Photobucket
2008-05-25 - 1:08 p.m.

I wonder, sometimes, how things would have been if I'd acted differently. It's not that I have regrets, because I don't.

Well, no, I do have some regrets, but that's not what I mean. I mean I'm pretty fucking happy with who I am right now, where I'm at right now, and whom I'm with.


But I wonder, sometimes.


Last night I had a dream about the girl. First dream in a long, long time about her.

And so I thought about it, later, in the shower. About how it's been 11 years since we met. About how I felt about her at one point and how much damn distance there is between us now.

Which is to be expected. And she's still one of my best friends, she's still a big part of who I am and of my heart.

But what if things had been different? I know, without a doubt, that it would have been a... thrill to evolve with her. And it's been one watching it happen. I'm so damn proud of who she is now and where she is. And I'm glad I never did anything to fuck that up.

And thinking about her leads to thinking about Emily. And I think I realized, the other day, that part of the pull and attraction of the memory of Emily is that I equate her with almost everything I love about the south.

Being with her was nothing if not raw and sexual and heated and she left me one night and I shook for hours afterwards.

And so you wonder what if, with her.
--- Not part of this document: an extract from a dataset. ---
Simulation summary

Na4H3F (110) [P4/mmm], 4.7 Å film / GGA-PBEsol / E_surf 0.2 J m-2
TiNbCN [R3m], (11-20) surface, 9.2 Å film / GGA-PBEsol / E_surf 3.1 J m-2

What if I had gone to Arizona. What if that winter she came back I had kissed her instead of letting her cry into my neck as she told me good bye for the last time.

So many damn what ifs.

And then there's the reality of it. The reality sleeping in my bed because she stayed up all night to give me a hug. The reality that would do so much for me, and has done so much for me, and is so talented and beautiful and funny.

If nothing else I've been one fucking lucky bastard in my life.